9781484204467_Fig05-03.jpg

Figure 5-3. Loading the BikeBuyer.csv file from Azure Blob storage using the Reader module

Image Note  You can load several datasets from multiple sources into Azure Machine Learning using the above instructions. Note, however, that each Reader module only loads a single dataset at a time.

Data Analysis

With the data loaded in Azure Machine Learning, the next step is to do pre-processing to prepare the data for modeling. It is always very useful to visualize the data as part of this process. You can visualize the Bike Buyer dataset either from the Reader module or by selecting BikeBuyer.csv from the Saved Datasets menu item in the left pane. When you hover over the small circle at the bottom of the Reader module, a menu is opened giving you two options: Download or Visualize. See Figure 5-4 for details. If you choose the Download option, you can save the data to your local machine and open it in Excel to view the data. Alternatively, you can visualize the data in Azure Machine Learning by choosing the Visualize option.

9781484204467_Fig05-04.jpg

Figure 5-4. Two options for visualizing data in Azure Machine Learning

If you choose the Visualize option, the data will be rendered in a new window, as shown in Figure 5-5. Figure 5-5 shows the BikeBuyer.csv dataset that has historical sales data on all customers. You can see that this dataset has 10,000 rows and 13 columns including demographic variables such as marital status, gender, yearly income, number of children, occupation, age, etc. Other variables include home ownership status, number of cars, and commute distance. The last column, called Bike Buyer, is very important since it shows which customers bought bikes from your stores in the past.
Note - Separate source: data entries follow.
First-principles data

compound & symmetry & system & method & remark & result \\
\hline
(101) face of alpha-cristobalite SiO2 carrying 4.9 hydroxyls per square nanometre as single silanols & - & O atom (in Cl3HHfInO2; bonded to Hf and In) of the adsorbed product of the step In-O-H* + HfCl4 → In-O-HfCl3* + HCl (earlier: InMe3 binds at O-H and loses Me as CH4, then H2O replaces the grafted group's Me with OH, releasing CH4 (twice)), coverage 0.61 per nm² & r2SCAN ΔSCF on r2SCAN+rVV10 geometries & not checked against measurements; the product may have lower forms & XPS chemical shift of O 1s vs. O bonded to 2 H in H2O(g) -3.40 eV; O 1s initial-state shift vs. O bound to 2 H in H2O(g) 0.29 eV; final-state contribution to the O 1s core-level shift relative to O bonded to 2 H in gas-phase H2O -3.69 eV \\
cubic CdS & F-43m & Ti dopant on a Cd site & G0W0@r2SCAN + r2SCAN relaxation energies & less sure for a partly filled d or f shell; not converged with the cell's size; not checked against measurements & E(2+/1+) - E_VBM 1.41 eV \\
gas-phase reaction IrCl(CO)3 → Ir(CO)3 + Cl & - & - & ωB97M(2)//PBE0-D3(BJ) & not checked against measurements & enthalpy of reaction at 298 K 396.6 kJ/mol \\
anatase TiO2 with 2 Ga for Ti and 2 Cl for O in 8 formula units & - & lowest arrangement found, stress-free, space group P21, the ideal anatase cell's axes a ≤ b & DFT-PBEsol & not checked against measurements; the anatase cell is probably only metastable; includes local shifts around the defects & mean polar displacement Δ_Ti along a 0.006 Å; mean Ti polar displacement along the b axis 0.006 Å; mean Ti polar displacement along the c axis 0.000 Å; polarization P from ionic displacements and formal charges 7.1 μC/cm2 \\
a shorted capacitor of polar (Pca21) Hf0.5Zr0.5O2 (001) between Ir(110) electrodes & - & 8 cation planes thick, ordered alloy, fcc Ir strained to fit the film, abrupt single-domain model, polarization counted from cubic fluorite & RPBE on r2SCAN+rVV10 geometries & not checked against measurements & out-of-plane internal field E_int in the film (positive if parallel to the polarization) 0.6 MV/cm \\
loss of H⁺ from [CrO2(O2)(OH)]⁻ to give [CrO3(O2)]²⁻ in aqueous solution & - & ligand, in any protonation state: peroxide & ωB97M-V/C-PCM//B3LYP-D4 with no outer waters and a literature proton hydration energy & the same calculation in ωB97M-V/SMD missed its lab check & −log₁₀ Ka (T = 25 °C) 21.7 \\
H-terminated Si(001)-(2×1) & - & band of the bend of GeH bonded to two Si (mixed with the bend of H bonded to Ge and Si; the higher in wavenumber of 2 such; one mode per cell) at the reacting site after the step H* + H* → H2(g) (with both atoms from the first of two neighbouring top atoms that aren't dimerised (SiH-H and GeH-H); each site atom also has an outer H), 2.4 nm² cell & rev-vdW-DF2 & the product may have lower forms & vibrational frequency in the harmonic approximation 544 1/cm \\
substitutional Mn on the Ni site at the Σ5(310)[001] symmetric tilt grain boundary of CsCl-type NiAl & - & 3.86 solute atoms per nm² & DFT-r2SCAN & - & shortest Mn–Al interatomic distance 2.66 Å; shortest Mn–Ni interatomic distance 2.76 Å; d_min(Mn-Mn) 2.86 Å; normal expansion relative to the clean grain boundary 0.17 Å; magnetic moment at the Mn solute site 3.41 μB \\
gas-phase reaction CH3NHCCH → CH3NCCH + H & - & - & a collision-limit estimate on CCSD(T)//PBE0-D3(BJ) with Lindemann falloff & not checked against measurements & decadic logarithm of the maximum rate coefficient in s⁻¹ at 300 °C in 100 Pa of N2 -15.3 \\
the gas-phase dissociative ionization e⁻ + HMe-amd → CH3NHC(CH3)NCH2 + H⁺ + 2 e⁻ & - & parent molecule: N,N'-dimethylacetamidine & ωB97M-V//ωB97X-D3(BJ) & - & thermodynamic threshold energy at 0 K 17.11 eV \\
amorphous InGaZnO4 (cooled at 270 K/ps) & - & O atom (bonded to 1 In, 1 Ga and 1 Zn; 2.83 Å from the defect) at interstitial H (charge -1; as H on metal; nearest metals Zn at 1.7 Å, In at 1.8 Å, Ga at 2.5 Å, Zn at 3.3 Å and Zn at 3.3 Å) & HSE06 on r2SCAN geometries & such values missed their lab check; a learned potential made the glass; usually not the lowest form at this charge & oxygen-17 quadrupolar coupling C_Q 5.36 MHz \\
SiH3SiH2SiH2 adsorbate on the Si termination of hexagonal MoSi2(10-11) & - & - & rev-vdW-DF2 & this method missed its lab check; a bond is so stretched that an adsorbate may be little more than its pieces; some starts fell apart, so it may be short-lived & ΔE_form (ref. SiH4(g) and H2(g)) -1.15 eV \\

9781484204467_Fig05-05.jpg

Figure 5-5. Visualizing the Bike Buyer dataset in Azure Machine Learning

Figure 5-5 also shows descriptive statistics such as mean, median, standard deviation, etc. for all variables in the dataset. In addition, it shows the data type of each variable and the number of missing values. By scrolling down you will see a sample of the dataset showing actual values.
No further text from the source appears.